Album Review: Tom Waits ‘Bad as Me’

by @thoughtontracks


“The truth is overrated. Avoid it at all costs.”

-Tom Waits

In a few short months, Tom Waits will turn 62 years young. In January of this year, he released a book of 23 poems. In March, he was inducted into the Rock and Roll Hall of Fame. On October 24th, he released his 19th studio album, Bad As Me.

The truth is, at any age, no one is as bad as Tom Waits.

Bad As Me enters popular culture amidst what, in many ways, is a Waits boom. His last studio record, Real Gone, was released in 2004. He subsequently released Orphans: Brawlers, Bawlers and Bastards, a collection of b-sides and oddities, in 2006 and Glitter and Doom, a live album, in 2009. It seems that, despite not releasing a studio record in seven years, Waits has ascended to a new height of renown, thanks in part to the highly acclaimed Orphans, but largely a result of his foray into Hollywood, playing roles in such films as Domino, Wristcutters: A Love Story, The Imaginarium of Doctor Parnassus, The Book of Eli and Le Tigre e la Neve. It is for this newfound popularity that Bad As Me stands to be his most commercially successful work yet, but for long-time fans, in waiting since 2004, Bad As Me is the scent of new blood in dry, dusty nostrils.
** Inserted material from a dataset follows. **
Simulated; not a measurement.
{"formula": "ZnInGaSe4", "space_group": "I-4", "property": "Seebeck coefficient against doping and temperature", "of": {"carriers": "electrons"}, "method": {"name": "Boltzmann equation at a constant relaxation time, on r²SCAN's bands with spin–orbit coupling and without rVV10", "program": "The DFT code and BoltzTraP2 26.3.1", "known_error": "In our only tests with gaps over 1 eV in r²SCAN, on three oxides and TiCoSb, whose gaps reach 2.2 eV, it fell short of all 14 measured coefficients, typically by a third."}, "notes": ["BoltzTraP2 interpolated the bands from 212 k-points that symmetry leaves distinct, and misses further points near the edges by about 1 meV.", "Each mass is that of one parabolic band with as many electrons and the same conductivity or Seebeck coefficient.", "The values without an axis are for grains of all orientations side by side.", "While one sign of carrier conducts, the coefficient depends on how the relaxation time changes with energy, and not on its length. The second set of values has scattering in proportion to the density of states, which in doped crystals missed measurements by more, nearly always falling short, and sometimes had the wrong sign.", "Doping only moves the Fermi level in the static crystal's bands, which is crude at 10²¹ per cm³. Phonon drag and polarons are left out, and whether the crystal can be so doped or so heated isn't calculated.", "The remaining notes are on the crystal's structure and ground state.", "The gap in r²SCAN+rVV10 is typically 20 to 30% too narrow, by our tests."], "caution": "Some of these results are doubtful; see the notes after them.", "values": {"net_doping_per_cm3": [1e+18, 1e+19, 1e+20, 1e+21], "seebeck_coefficient_microvolt_per_K": {"300 K": [-256, -96, -26, null], "600 K": [-348, -166, -53, null], "900 K": [-406, -218, -85, null]}, "seebeck_coefficient_with_scattering_by_density_of_states_microvolt_per_K": {"300 K": [-205, -58, -4, null], "600 K": [-290, -113, -9, null], "900 K": [-342, -154, -19, null]}, "seebeck_coefficient_by_axis_microvolt_per_K": {"a": {"300 K": [-257, -97, -27, null], "600 K": [-348, -167, -55, null], "900 K": [-407, -219, -88, null]}, "c": {"300 K": [-256, -95, -25, null], "600 K": [-346, -164, -49, null], "900 K": [-403, -214, -76, null]}}, "conductivity_over_relaxation_time_1e18_per_ohm_m_s": {"300 K": [0.17, 1.6, 11, null], "600 K": [0.16, 1.5, 10, null], "900 K": [0.14, 1.4, 9.9, null]}, "conductivity_over_relaxation_time_by_axis_1e18_per_ohm_m_s": {"a": {"300 K": [0.18, 1.7, 12, null], "600 K": [0.16, 1.5, 11, null], "900 K": [0.15, 1.4, 11, null]}, "c": {"300 K": [0.16, 1.4, 9.3, null], "600 K": [0.14, 1.3, 9.0, null], "900 K": [0.13, 1.2, 8.4, null]}}, "undoped_seebeck_coefficient_microvolt_per_K": {"900 K": -586}, "undoped_seebeck_coefficient_with_scattering_by_density_of_states_microvolt_per_K": {"900 K": -899}, "undoped_seebeck_coefficient_by_axis_microvolt_per_K": {"a": {"900 K": -586}, "c": {"900 K": -587}}, "undoped_conductivity_over_relaxation_time_1e18_per_ohm_m_s": {"900 K": 0.00021}, "undoped_conductivity_over_relaxation_time_by_axis_1e18_per_ohm_m_s": {"a": {"900 K": 0.00022}, "c": {"900 K": 0.00019}}, "undoped_carriers_of_each_sign_per_cm3": {"900 K": 1200000000000000.0}, "fermi_level_above_the_conduction_band_bottom_eV": {"300 K": [-0.01, 0.1, 0.39, null], "600 K": [-0.08, 0.07, 0.38, null], "900 K": [-0.17, 0.03, 0.35, null]}, "conductivity_mass_in_electron_masses": {"300 K": [0.16, 0.18, 0.26, null], "600 K": [0.18, 0.19, 0.27, null], "900 K": [0.2, 0.21, 0.28, null]}, "seebeck_mass_in_electron_masses": {"300 K": [0.15, 0.16, 0.19, null], "600 K": [0.16, 0.16, 0.19, null], "900 K": [0.17, 0.17, 0.21, null]}, "highest_power_factor_over_relaxation_time_1e10_W_per_m_K2_s": {"300 K": 1.5, "600 K": 4.1, "900 K": 8.4}, "doping_at_that_power_factor_per_cm3": {"300 K": 5e+18, "600 K": 2e+19, "900 K": 2e+20}, "seebeck_coefficient_at_that_power_factor_microvolt_per_K": {"300 K": -134, "600 K": -138, "900 K": -72}, "with_a_coefficient_of_at_least_100_microvolt_per_K": {"highest_power_factor_over_relaxation_time_1e10_W_per_m_K2_s": {"900 K": 7.5}, "doping_at_that_power_factor_per_cm3": {"900 K": 3e+19}, "seebeck_coefficient_at_that_power_factor_microvolt_per_K": {"900 K": -134}}, "gap_of_these_bands_eV": 1.62}, "structure": {"cell": {"a": 5.556, "c": 11.401}, "sites": [["Zn", "2a", 0, 0, 0], ["In", "2c", 0, 0.5, 0.25], ["Ga", "2b", 0, 0, 0.5], ["Se", "8g", 0.2193, 0.2733, 0.6261]], "relaxed_in": "r²SCAN+rVV10", "starting_structure": "a calculated one, made by putting other elements into a structure from the Materials Project or the Crystallography Open Database and relaxing it with the learned potential PET-OMat"}, "ground_state": {"method": "r²SCAN+rVV10", "program": "dft", "energy_above_hull_meV_per_atom": 3, "magnetic_order": "none"}, "notes_on_the_results": {"notes": ["The bands have a gap of 1.62 eV, against a gap of 1.74 eV without spin–orbit coupling.", "Within 0.3 eV of their bottom, the conduction bands have minima at Γ (one valley).", "The undoped values hang on the gap, and the coefficient above all on the assumption that electrons and holes have the same relaxation time. At 900 K they hold only for a perfect crystal, since a real one's defects can outnumber so few carriers. At 900 K the coefficient can be tens of μV/K off, since the sums count no state over 18 kT from the Fermi level. At 300 and 600 K the gap is too wide for the sums to give them.", "A null Seebeck coefficient at one doping is where the Fermi level would lie over 0.5 eV beyond the gap, which wasn't calculated.", "The highest power factor is sought among the dopings of 10¹⁷ to 10²¹ per cm³ that give the coefficient the carriers' own sign, and leave the Fermi level within 0.5 eV of the gap. At 900 K it is still rising at one of those limits. At 900 K its coefficient is under 100 μV/K in size, so the carriers' own conduction of heat would leave a poor thermoelectric."]}, "run_times": {"this_property": ["r²SCAN single point, 2 runs (7 atoms): 7 s (4×4×4 k-mesh) and 13 s (245 k-points) on 4 vCPUs (AMD EPYC).", "r²SCAN single point with band energies, 2 runs (7 atoms, 4×4×4 k-mesh): 8 s (bands at 3 k-points) and 13 s (bands at 49 k-points) on 4 vCPUs (AMD EPYC).", "r²SCAN+SOC single point with band energies, 3 runs (7 atoms, 4×4×4 k-mesh): from 14 s (bands at 39 k-points) to 39 s (bands at 112 k-points) on 16 vCPUs (Intel Xeon), summing to 83 s.", "r²SCAN+SOC single point with band energies (7 atoms, 4×4×4 k-mesh, bands at 3 k-points): 28 s on 4 vCPUs (Intel Xeon).", "BoltzTraP2, band interpolation and Boltzmann transport (7 atoms, 10 bands, 212 irreducible k-points): 13 s on 4 vCPUs (AMD EPYC).", "BoltzTraP2, band interpolation and search for valleys (7 atoms, 10 bands, 212 irreducible k-points): 13 s on 4 vCPUs (AMD EPYC).", "Together these used 28 vCPU-minutes."]}}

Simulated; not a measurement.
{"formula": "Cu2CdSnTeSe3", "space_group": "Cm", "property": "point defect", "of": {"defect": "Al on Sn's site"}, "method": {"name": "HSE06 supercell at one k-point, with the atoms held where r²SCAN+rVV10 left them after a search in PBEsol, and corrected for its size", "program": "VASP 6.6.1, with our DFT code for the band gap and the permittivities, and pydefect 0.10.1 for the correction", "known_error": "Only two deep acceptors' levels were checked, which were 0.06 and 0.13 eV deeper than measured; those tests had no host whose gap r²SCAN closes."}, "notes": ["Charges from +1 to −1 were calculated, in a supercell of 48 atoms whose images lie 11.0 Å apart. There, at one mean-value k-point, away from Γ, VASP relaxed eight defect structures with PBEsol, and then, with r²SCAN+rVV10, the best at each charge that the defect held. A relaxation stops, often at its first step in the second functional, once it is predicted to gain under 4 meV more in the first or 8 meV in the second, and that gain is counted. One that runs out of steps may have up to 50 meV left. The size correction (after Kumagai and Oba) uses a static permittivity of 13.0 to 13.8 by axis, from our DFT code's perturbation theory with r²SCAN. That functional gives this crystal next to no gap, so the permittivity is a rough one, from a coarse k-mesh that avoids the points of high symmetry.", "A shallow level's depth isn't the hybrid's own, since the model takes its mass and permittivity from the study in r²SCAN.", "The remaining notes are on the crystal's structure and ground state.", "r²SCAN+rVV10 puts Cu's and Ag's filled d levels too high, so such a compound's gap is typically 0.6 to 1.1 eV too narrow, and can close."], "caution": "Some of these results are doubtful; see the notes after them.", "values": {"host_band_gap_eV": 0.6, "stable_charges": [0, -1], "transition_levels": [{"charges": "0/-1", "above_valence_band_eV": 0.04, "below_conduction_band_eV": 0.56, "kind": "shallow acceptor"}]}, "structure": {"cell": {"a": 8.385, "b": 8.365, "c": 7.141, "beta": 125.45}, "sites": [["Cu", "4b", 0, 0.237, 0], ["Cd", "2a", 0.4948, 0, 0.4763], ["Sn", "2a", 0.98, 0, 0.4839], ["Te", "2a", 0.383, 0, 0.777], ["Se", "2a", 0.8825, 0, 0.7668], ["Se", "4b", 0.352, 0.257, 0.2074]], "relaxed_in": "r²SCAN+rVV10", "starting_structure": "a calculated one from the Open Quantum Materials Database"}, "ground_state": {"method": "r²SCAN+rVV10", "program": "our DFT code", "energy_above_hull_meV_per_atom": 21, "magnetic_order": "none"}, "repeats": [{"of": "the study of a defect in HSE06", "report": ["Our DFT code repeated one HSE06 run for each charge that counts, on the structure that was picked from VASP's runs, with its own PAW files. Counting from the valence-band top, it has (0/−1) shallow, about 0.041 eV from the valence-band top by a hydrogen-like model (shallow, about 0.039 eV from the valence-band top by a hydrogen-like model). VASP's values are in brackets. Any hydrogen-like estimate comes from our DFT code's own mass. The gap, the step from the supercell's k-point to the true valence-band top and the permittivity weren't repeated. Our DFT code's orbitals weren't examined, so VASP's runs decide which states count. A shallow level is a hydrogen-like estimate, and the search for a deeper state wasn't repeated.", "VASP finds no donor level, and the states that our DFT code repeated give none.", "The repeat doesn't remove any doubt that the notes give."], "run_times": {"this_calculation": ["Our DFT code, HSE06 single point, 2 runs (48 atoms, 1 k-point): 56 s and 76 s (charged cell) on 16 vCPUs (AMD EPYC).", "pydefect, finite-size charge corrections: 3 s on 4 vCPUs (AMD EPYC).", "Our DFT code, r²SCAN+rVV10 single point with band energies (8 atoms, 100 k-points, bands at 26 k-points): 22 s on 4 vCPUs (AMD EPYC).", "Together these used 37 vCPU-minutes."]}}], "notes_on_the_results": {"notes": ["VASP then ran HSE06 on two of the defect's structures and on the perfect cell, with the atoms held. Those are the states that were stable in r²SCAN or might become so, and the hybrid hasn't tested any other charge. The valence-band top is the perfect cell's highest level, moved by r²SCAN's step from its k-point to the true top, and the gap of 0.6 eV is HSE06's by our DFT code. Spin–orbit coupling is left out, and may narrow that gap by up to a few tenths of an eV.", "As the Fermi level rises through the gap, the defect's charge goes from 0 to −1. (0/−1) is shallow: no deeper state of its hole was found, and a hydrogen-like model with a calculated band mass of 0.53 free-electron masses binds it by roughly 0.039 eV. No positive state was found to be stable in the gap.", "Counting from the valence-band top, the study from r²SCAN+rVV10's energies, in the same gap, has (0/−1) shallow, about 0.039 eV from the valence-band top by a hydrogen-like model.", "At a charge of −1, it has 3 Se at 2.41 Å and 1 Te at 2.61 Å, where Sn had 3 Se at 2.59 Å and 1 Te at 2.76 Å.", "In HSE06 some of the charge is in a band at a charge of 0, so that state is left out.", "These further numbers aren't settled. A state at a charge of 0 isn't counted, since some of the charge is in a band. If it is counted, then by HSE06's own states, at 0 and −1, (0/−1) lies 0.17 eV above the valence-band top. The energy of so spread a hole depends on the cell. At its one k-point, the perfect crystal's highest filled level lies 0.08 eV below the valence-band top, and the hole gains up to 0.11 eV by exchange with itself.", "With so narrow a gap in r²SCAN the bands are far from parabolic, so the band mass is rough, and so is a shallow level's depth. Only the nearest neighbours are listed, so longer bonds may be left out.", "In r²SCAN+rVV10 the crystal's bands meet or nearly do, so its step to the valence-band top is rough."]}, "run_times": {"this_property": ["Our DFT code, r²SCAN single point (8 atoms, 48 k-points): 13 s on 4 vCPUs (AMD EPYC).", "Our DFT code, r²SCAN single point (8 atoms, 420 k-points): 29 s on 16 vCPUs (AMD EPYC).", "Our DFT code, r²SCAN single point with band energies (8 atoms, 245 k-points, bands at 334 k-points): 28 s on 16 vCPUs (AMD EPYC).", "Our DFT code, r²SCAN single point with band energies, 3 runs (8 atoms): from 28 s (100 k-points, bands at 4 k-points) to 79 s (245 k-points, bands at 5 k-points) on 4 vCPUs, summing to 2.7 min.", "Our DFT code, HSE06 single point with band energies, 2 runs (8 atoms, 75 k-points): 2.2 min (bands at 3 k-points) and 2.6 min (bands at 5 k-points) on 16 vCPUs (AMD EPYC).", "Our DFT code, HSE06 single point (8 atoms, 75 k-points): 1.7 min on 16 vCPUs (AMD EPYC).", "Our DFT code, r²SCAN DFPT permittivity and Born charges with their ground state (8 atoms, 45 k-points): 8.8 min on 4 vCPUs (Intel Xeon 6975P-C).", "Our DFT code, r²SCAN DFPT Γ-point phonons with their ground state (8 atoms, 45 k-points): 36 min on 4 vCPUs (AMD EPYC 9R45).", "pydefect, finite-size charge corrections, 8 runs: 2 to 3 s each on 4 vCPUs, summing to 20 s.", "Its runs, timed or not, include those on the perfect crystal, and the semilocal search for the defect's structures."]}}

In the first bar of “Chicago”, the opening track on Bad As Me, one immediately hears the most distinctive quality separating this suite of songs from all the others in his oeuvre: polyrhythm. First, it’s the banjo, horns and piano, then joined by the bass and drums. It is repetitive, driving, shamanic, as if the notes of every instrument are being cast across hot coals, dancing over and into one another, gelling into a densely syncopated rhythm that is at once complex and accessible. But the rhythm does not settle. Instead, it is constantly shifting with each movement of the song, dust rising and swelling under the control of Waits the conjurer as he barks, “maybe things will be better in Chicago,” knowing full well that it wouldn’t matter either way.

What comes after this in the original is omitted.